- _What you will do_:
Using the review of A Traveller's Tales below, explain why the listeners around the elder in the reviewer's comparison won't fully understand, and state what the talk might still help them do.

- _Page excerpt_:
GAVIN SUTHERLAND – A Traveller’s Tales (own label GS003CD)

A Traveller's TalesGavin Sutherland released A Traveller’s Tales in early May. Sutherland had international fame in the seventies both in the Sutherland Brothers and Quiver and as a songwriter – Rod Stewart’s ‘Sailing’ being the most obvious. In 1999 he began to release solo albums. A Traveller’s Tales is his sixth – and I rather like it. Sutherland is approaching his seventieth year and his voice has a timbre that you can only get through life – it’s as melodic as ever, but there’s a rough older man’s edge to the sweetness and it gives a depth to these songs.

The songs have a simplicity that comes from the clarity of knowing what makes a good song, how to play it and arrange it. ‘Righteous Road’ probably has the greatest orchestration on it (fiddle, piano, drums, double bass, synthesisers, pedal steel guitar, and the vocal harmonies that will come as no surprise to anyone who remembers the early work) – but it doesn’t feel like an orchestrated band song.

The Japanese have a word, shibumi, for ‘the true sophistication of simple things’ (if you think how easy it looked when Best kicked a football or Gower hit a cricket ball or the best musician you know plays something that gets you yourself in tangles, then you get the idea) – and A Traveller’s Tales is rather like that. The lyrics to ‘Righteous Road’ have a not dissimilar sense. I’d need to quote the whole song, so here’s a link: https://www.gavinsutherland.net/tales.htm. Sutherland produced the album himself and, although on first play I heard only simple songs, he’s produced an album that I keep playing it because it doesn’t tire.

Other songs have a similar sense of looking back; it’s almost as though an elder is talking to those around him. They won’t fully understand (because they haven’t lived the same life) but might just be helped to shorten the journey to get to a better place. My favourite of these tracks is probably ‘Picture On The Wall’ which has a simple arrangement, short lyrics and a belter of a tune.

The arrangements have been described as “bringing a country flavour to the writer’s rootsy approach to music making” and there are also elements of a gospel flavour (‘Wheels Are Rolling’) or a jazzy flavour (‘Gull With A Broken Wing’) or classic late sixties (‘The Bend In The River’). But I’ve just dug out 1972’s Lifeboat and played it for the first time, probably, since the seventies. Above all, what you have is Sutherland’s ability to write a cracking song undiminished by time, enhanced rather by life’s lessons along the way. If anyone decides to create The New Highwaymen, then Sutherland could be a founder member.

Sutherland’s own comment on the album is “The road gets rough for all of us from time to time, it’s a chaotic world out there, but I try to stay forever positive and optimistic. It’s the only way we can deal with it all and I think that comes through in the music.”

There are no videos yet of the songs on the album, so below is Sutherland playing ‘Believe In Yourself’ from 2013’s album Tango At The Lost Café.

- _Information supplied_:
Calculated properties

At the the study of a defect (r²SCAN, along one configuration coordinate) level, Cu replacing Ag in Ag2 Cd1 S4 Si1 (I-42m) shows a FWHM of the defect emission band at room temperature of 0.25 eV and a Huang-Rhys factor of the defect of 4.9.
According to r²SCAN+rVV10, In1 Sb1 Se1 (C2/m) has a ρ_calc of 5.54 g/cm3, an E_hull (compound itself excluded from the hull) of 225 meV/atom and a cohesive energy per atom of 2.93 eV/atom.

- _Response to the exercise_:
They won't fully understand because they haven't lived the same life as the elder. The talk might still help them shorten the journey to get to a better place.